Not to disagree, but you can barely perform random access on a utf8 string. You need to explode it out to utf16 or utf32 which isn't what most languages have built in. Rust and go largely work with utf8 while c and c++ love them byte arrays (not sure I've even seen std::wstring in the wild)

burntsushi · on Aug 13, 2017

This is misleading. UTF-16 doesn't actually provide random access, because codepoints outside the basic multilingual plane are encoded with two UTF-16 code units (4 bytes). UTF-32 guarantees 4 bytes for every codepoint, which is quite wasteful, but even then, random access by codepoint is generally a bad idea because codepoints and graphemes aren't synonymous.

> but you can barely perform random access on a utf8 string.

This really isn't true, or at least, isn't a problem in practice. If you need indices into UTF-8 strings, then you can record them by decoding the string.

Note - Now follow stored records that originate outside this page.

Q: What does rev-vdW-DF2 give for MoF2 on Mo(111) (remark: this method missed its lab check)?
A: The E_form (ref. Mo(s), HF(g), H2(g)) is -3.16 eV.

Task: estimate the r²SCAN+rVV10//rev-vdW-DF2 result for CH3CNHCH on Rh(111) (remark: the same calculation in rev-vdW-DF2 missed its lab check; the slab's lower magnetic state isn't used).
Answer: reaction energy to form it from the gases CH4, NH3 and H2 2.73 eV

Q: What does r²SCAN+rVV10//rev-vdW-DF2 give for SiH2N(CH3)2 adsorbed on Ru/Si-terminated CsCl-type RuSi(110) (remark: the same calculation in rev-vdW-DF2 missed its lab check)?
A: The energy of formation from CH4(g), NH3(g), SiH4(g) and H2(g) is -0.22 eV.

Q: What does RPBE give for an iridium adatom on the (110) face of fcc iridium (larger simulation cell, 160 sites, ideal bulk termination) (remark: not checked against measurements)?
A: The formation energy, with the bulk as the reference state is 0.61 eV.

Computed values

GGA-PBEsol gives GaAl2As3 (space group I-4m2) (on the lattice of GaAl2P3) a shear modulus (Hill average) of 40.07 GPa, a Young's modulus (Hill average) of 107.7 GPa, an elastic constant C11 of 179.4 GPa, an elastic constant C12 of 67.95 GPa and an elastic constant C13 of 97.60 GPa. GGA-PBE gives GeSiO<sub>4</sub> (space group C2, monoclinic) a volume of 15.9 Å³ per atom. PBE+D3(BJ) predicts that Al2AsSb (space group P3m1) (+1% uniaxial strain along [0001]) has an electron effective mass of 0.11 electron masses. DFT-LDA predicts that LaMnBiO (lanthanum manganese bismuth oxide) (space group P4/nmm, tetragonal) (at 4 GPa) has a largest spin moment on one atom of 4.145 μB. GGA-PBEsol predicts that BaNb<sub>3</sub>O<sub>6</sub> (barium niobium oxide) (space group R3m, rhombohedral) (-1% uniaxial strain along [0001]) has a lattice constant a of 12.16 Å, a lattice constant c of 2.825 Å, a density of 7.048 g/cm³, a mean distance to the nearest neighbour of 2.117 Å, a shortest distance from Nb to its first shell of neighbours of 2.060 Å and a longest distance from Nb to its first shell of neighbours of 2.172 Å. In the lab, unstrained BaNb3O6 (R3m) shows a = 11.433, c = 3.495 Å (diffraction). LDA (VWN) gives coccinite (mercuric iodide) a hole mass (harmonic mean over directions) of 0.418 m_e. Experimentally, HgI2 (phase not stated) has a hole mass of 1.025 m_e (in the basal plane, polaron mass, at 5 K or lower, cyclotron resonance). r²SCAN gives indium antimonide-I (at 8 GPa) a computed band gap of 0.86 eV. In the lab, InSb (cubic, F-43m) at ambient pressure shows a band gap of 0.18 eV (300 K). PBE+U gives Mg2Nb2CrO8 (space group C2/c) a formation energy of -2.91 eV per atom. DFT-LDA gives BiSbTe3 (space group Immm) a density of states within about 0.2 eV of the Fermi level of 0.621 states/eV per atom. r²SCAN predicts that Sr<sub>2</sub>CrOF<sub>6</sub> (space group Cc, monoclinic) has a largest spin moment on one atom of 2.210 μB. GGA-PBEsol predicts that intermetallic GdPd<sub>3</sub> (space group Pm-3m, cubic) (-0.8% biaxial strain in the (110) plane) has a density of 11.80 g/cm³, a mean distance to the nearest neighbour of 2.858 Å, a shortest distance from Pd to its first shell of neighbours of 2.858 Å, a longest distance from Pd to its first shell of neighbours of 2.903 Å and a strain normal to the (110) plane of 0.744 %. EAM (force field) predicts that intermetallic Pt<sub>4</sub>CuAl<sub>10</sub> (space group I4/mmm, tetragonal) (-1.2% uniaxial strain along [110]) has a volume of 16.9 Å³ per atom.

DFT results

the study of adsorption in HSE06+D4 (starting from r²SCAN's structures) run on BaIrZn2 (010) (space group Cmcm) finished: O adsorption energy (HSE06+D4) = -0.91 eV, C adsorption energy (HSE06+D4) = 3.19 eV, E_ads(C) − E_ads(O) (HSE06+D4) = 4.10 eV
r2SCAN run on Mg4TeSe2S (space group Pmn21) finished: shear modulus G = 17 GPa, E-modulus = 45 GPa
r2SCAN run on Ag2CdSiS4 (space group Pc) finished: volume = 22.3 Å³/atom
r2SCAN run on ZrPtSn (space group F-43m) finished: volume = 21.6 Å³/atom
r2SCAN run on MgPd5Se (space group P4/mmm) finished: computed bandgap = 0.00 eV
r²SCAN, of the electrons alone, at long wavelengths run on Ga4As2O9 (space group Pbam) finished: optical refractive index = 1.936, optical birefringence = 0.028
r²SCAN+rVV10 run on ordered Mg0.8Cd0.2Te (space group P3m1), B at an interstitial site finished: Eb of one added B atom = -4.35 eV, ΔV on adding one B atom = 11.8 Å³, net spin moment change of the simulation cell after inserting one boron atom = 1 μB
r2SCAN run on hessite (disilver telluride) finished: shear modulus G = 16 GPa, E-modulus = 43 GPa
r²SCANh run on Bi16Mg7InO48 (space group Fmmm) finished: volume = 12.7 Å³/atom
r²SCAN+rVV10 run on copper magnesium tin selenide (space group I-42m) finished: volume = 23.7 Å³/atom
r²SCAN+U run on ZrWO4 (space group I41/amd) finished: ΔHf = -2.87 eV per atom
r²SCAN+rVV10 run on AuSn3Se2 (01-12) (space group P-3m1) finished: work function = 4.29 eV
DD-RSH-CAM with spin-orbit coupling run on potassium tetracyanothallate(III) (space group I41/a) finished: computed bandgap = 10.22 eV
HSE06 run on tetragonal double perovskite Sr2CaWO6 finished: computed bandgap = 4.56 eV; vs experimental value: Sr2CaWO6 (double perovskite, P21/c): band gap 3.51 eV (powder, optical gap quoted from earlier work)
HSE06 with spin-orbit coupling run on Ga2BiP (space group I-42d) finished: computed bandgap = 0.26 eV
HSE06 run on tetragonal samarium orthovanadate (space group I41/amd) finished: density = 5.25 g cm⁻³, ΔE vs. competing phases = -239 meV per atom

This is sufficient for most string related algorithms except for the "give me the first N characters" variety, which actually turns out to be a relative good thing since "give me the first N characters" should require applying Unicode's grapheme algorithm, which is never amenable to random access in UTF-8, UTF-16 or UTF-32.

fnord123 · on Aug 13, 2017

> random access by codepoint is generally a bad idea because codepoints and graphemes aren't synonymous.

That's a good point.

>If you need indices into UTF-8 strings, then you can record them by decoding the string.

Sure but the context is that I was responding to "If you use a rope or tree representation (like most editors do these days), random access is O(log n) at best, in many implementations typically O(sqrt n) or even O(n), whereas concatenation string is O(1).".

Decoding the string is O(n); not O(1) (if GP meant "concatenation string" as in a string where the text is concatenated into a single buffer - if GP meant "concatenating a string in a rope or tree is O(1)" then I'm off on a wild tangent).

beagle3 · on Aug 13, 2017

But you only need to decode it once (or otherwise receive those indices without even deciding) whereas random access to a rope/tree is always o(log n) or o(n).

Use case is everything.

fnord123 · on Aug 15, 2017

>Use case is everything.

amen.

beagle3 · on Aug 13, 2017

Well, depends if you want the random access to be by bytes or code points - you might have the byte indices from a previous access.

Also, factor (and iirc python too) keeps it at 8 bits if all codepoints fit in 8 bits, 16 if it fits in 16, and 32 otherwise.